== Assigned task 1 ==
Decide whether each of these statements agrees with the extract on the Samoan chiefs' farewell to Tusitala. Reply yes or no for each, and quote the exact words that settle it.
(a) The mats laid on the body left the Union jack fully in view.
(b) The old Mataafa chief who crouched beside the body had been in prison.
(c) The speaker says he is afraid to look at his friend's face.
== Assigned task 2 ==
According to the extract on the Samoan chiefs' farewell to Tusitala, what was the name of the road that the chiefs had made up to Mr Stevenson's house?

== Selected extract ==
Then 'tis told how the Rev. Mr Clarke came and prayed by him; and
how, soon after, the chiefs were summoned, and came, bringing their
fine mats, which, laid on the body, almost hid the Union jack in
which it had been wrapped. One of the old Mataafa chiefs, who had
been in prison, and who had been one of those who worked on the
making of the "Road of the Loving Heart" (the road of gratitude
which the chiefs had made up to Mr Stevenson's house as a mark of
their appreciation of his efforts on their behalf), came and
crouched beside the body and said:


"I am only a poor Samoan, and ignorant. Others are rich, and can
give Tusitala (6) the parting presents of rich, fine mats; I am
poor, and can give nothing this last day he receives his friends.
Yet I am not afraid to come and look the last time in my friend's
face, never to see him more till we meet with God. Behold!
Tusitala is dead; Mataafa is also dead. These two great friends
have been taken by God. When Mataafa was taken, who was our
support but Tusitala? We were in prison, and he cared for us. We
were sick, and he made us well. We were hungry, and he fed us.

== Entries supplied ==

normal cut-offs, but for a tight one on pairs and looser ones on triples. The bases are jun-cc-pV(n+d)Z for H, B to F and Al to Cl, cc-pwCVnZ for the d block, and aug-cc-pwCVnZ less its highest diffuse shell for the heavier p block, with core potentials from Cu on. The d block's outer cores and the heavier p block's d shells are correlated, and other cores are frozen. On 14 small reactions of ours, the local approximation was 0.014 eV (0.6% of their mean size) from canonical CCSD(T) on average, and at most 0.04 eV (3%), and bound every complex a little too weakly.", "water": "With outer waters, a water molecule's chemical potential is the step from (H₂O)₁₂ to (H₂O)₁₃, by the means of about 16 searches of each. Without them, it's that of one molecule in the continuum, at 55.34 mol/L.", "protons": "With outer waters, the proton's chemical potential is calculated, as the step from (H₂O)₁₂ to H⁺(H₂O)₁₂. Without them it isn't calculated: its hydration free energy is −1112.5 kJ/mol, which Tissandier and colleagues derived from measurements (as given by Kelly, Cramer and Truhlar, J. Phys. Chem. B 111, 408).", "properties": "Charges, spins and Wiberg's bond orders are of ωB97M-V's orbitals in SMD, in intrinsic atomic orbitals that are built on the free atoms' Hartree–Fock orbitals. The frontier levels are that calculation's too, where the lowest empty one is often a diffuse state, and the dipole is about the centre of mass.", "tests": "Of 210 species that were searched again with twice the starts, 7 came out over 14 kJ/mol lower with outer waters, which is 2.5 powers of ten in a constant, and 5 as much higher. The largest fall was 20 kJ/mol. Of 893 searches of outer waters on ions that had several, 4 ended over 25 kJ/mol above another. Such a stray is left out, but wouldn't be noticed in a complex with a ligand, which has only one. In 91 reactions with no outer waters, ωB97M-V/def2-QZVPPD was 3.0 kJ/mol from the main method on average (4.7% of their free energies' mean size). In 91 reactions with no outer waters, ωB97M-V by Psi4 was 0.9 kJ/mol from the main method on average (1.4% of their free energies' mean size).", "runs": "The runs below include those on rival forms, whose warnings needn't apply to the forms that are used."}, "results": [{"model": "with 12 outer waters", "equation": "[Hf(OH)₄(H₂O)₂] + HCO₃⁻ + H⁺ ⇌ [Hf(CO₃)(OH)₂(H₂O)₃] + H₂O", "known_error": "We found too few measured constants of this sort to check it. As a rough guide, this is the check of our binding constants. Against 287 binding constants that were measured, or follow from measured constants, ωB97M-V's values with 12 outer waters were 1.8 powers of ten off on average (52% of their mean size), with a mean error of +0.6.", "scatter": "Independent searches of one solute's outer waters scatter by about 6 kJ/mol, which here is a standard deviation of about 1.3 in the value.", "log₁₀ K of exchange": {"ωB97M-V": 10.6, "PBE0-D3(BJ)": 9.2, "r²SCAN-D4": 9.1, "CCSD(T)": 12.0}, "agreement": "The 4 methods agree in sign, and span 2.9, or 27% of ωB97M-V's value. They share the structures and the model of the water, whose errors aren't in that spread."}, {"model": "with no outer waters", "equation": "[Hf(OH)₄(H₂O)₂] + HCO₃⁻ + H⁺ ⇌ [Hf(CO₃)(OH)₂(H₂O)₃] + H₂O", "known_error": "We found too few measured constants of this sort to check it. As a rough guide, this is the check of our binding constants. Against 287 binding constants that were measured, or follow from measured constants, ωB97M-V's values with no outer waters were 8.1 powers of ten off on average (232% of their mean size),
* * *
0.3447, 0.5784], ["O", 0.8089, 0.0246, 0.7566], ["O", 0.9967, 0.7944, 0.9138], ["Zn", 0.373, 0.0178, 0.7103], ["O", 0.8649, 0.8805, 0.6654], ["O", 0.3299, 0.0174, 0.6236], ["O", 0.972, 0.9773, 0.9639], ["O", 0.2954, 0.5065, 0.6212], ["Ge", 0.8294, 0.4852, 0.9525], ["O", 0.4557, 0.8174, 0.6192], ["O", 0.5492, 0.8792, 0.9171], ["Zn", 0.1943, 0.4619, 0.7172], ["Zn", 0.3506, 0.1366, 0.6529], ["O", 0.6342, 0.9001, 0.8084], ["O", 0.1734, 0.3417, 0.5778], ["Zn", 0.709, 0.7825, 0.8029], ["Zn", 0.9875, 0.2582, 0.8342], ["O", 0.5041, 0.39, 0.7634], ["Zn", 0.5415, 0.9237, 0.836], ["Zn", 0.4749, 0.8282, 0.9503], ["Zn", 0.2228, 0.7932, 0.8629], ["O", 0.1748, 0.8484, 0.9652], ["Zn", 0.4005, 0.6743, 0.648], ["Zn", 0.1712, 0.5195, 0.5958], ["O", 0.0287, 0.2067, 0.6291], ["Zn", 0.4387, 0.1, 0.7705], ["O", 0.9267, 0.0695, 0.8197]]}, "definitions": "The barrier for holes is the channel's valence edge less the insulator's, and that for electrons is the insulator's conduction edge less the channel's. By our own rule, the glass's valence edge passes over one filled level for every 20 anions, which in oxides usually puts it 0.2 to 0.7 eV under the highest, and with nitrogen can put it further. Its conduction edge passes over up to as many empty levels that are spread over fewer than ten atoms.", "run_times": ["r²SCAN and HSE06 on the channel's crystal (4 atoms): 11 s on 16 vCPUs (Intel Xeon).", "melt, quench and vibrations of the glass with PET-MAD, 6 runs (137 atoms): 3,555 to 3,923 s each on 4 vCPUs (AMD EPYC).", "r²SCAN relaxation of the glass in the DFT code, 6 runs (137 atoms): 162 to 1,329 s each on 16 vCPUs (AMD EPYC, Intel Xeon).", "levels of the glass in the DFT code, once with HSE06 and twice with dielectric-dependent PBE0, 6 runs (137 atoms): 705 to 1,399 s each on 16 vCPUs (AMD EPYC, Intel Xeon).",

== Exercise response 1 ==
(a) No: "laid on the body, almost hid the Union jack"
(b) Yes: "One of the old Mataafa chiefs, who had been in prison"
(c) No: "Yet I am not afraid to come and look the last time in my friend's face"

== Exercise response 2 ==
The "Road of the Loving Heart"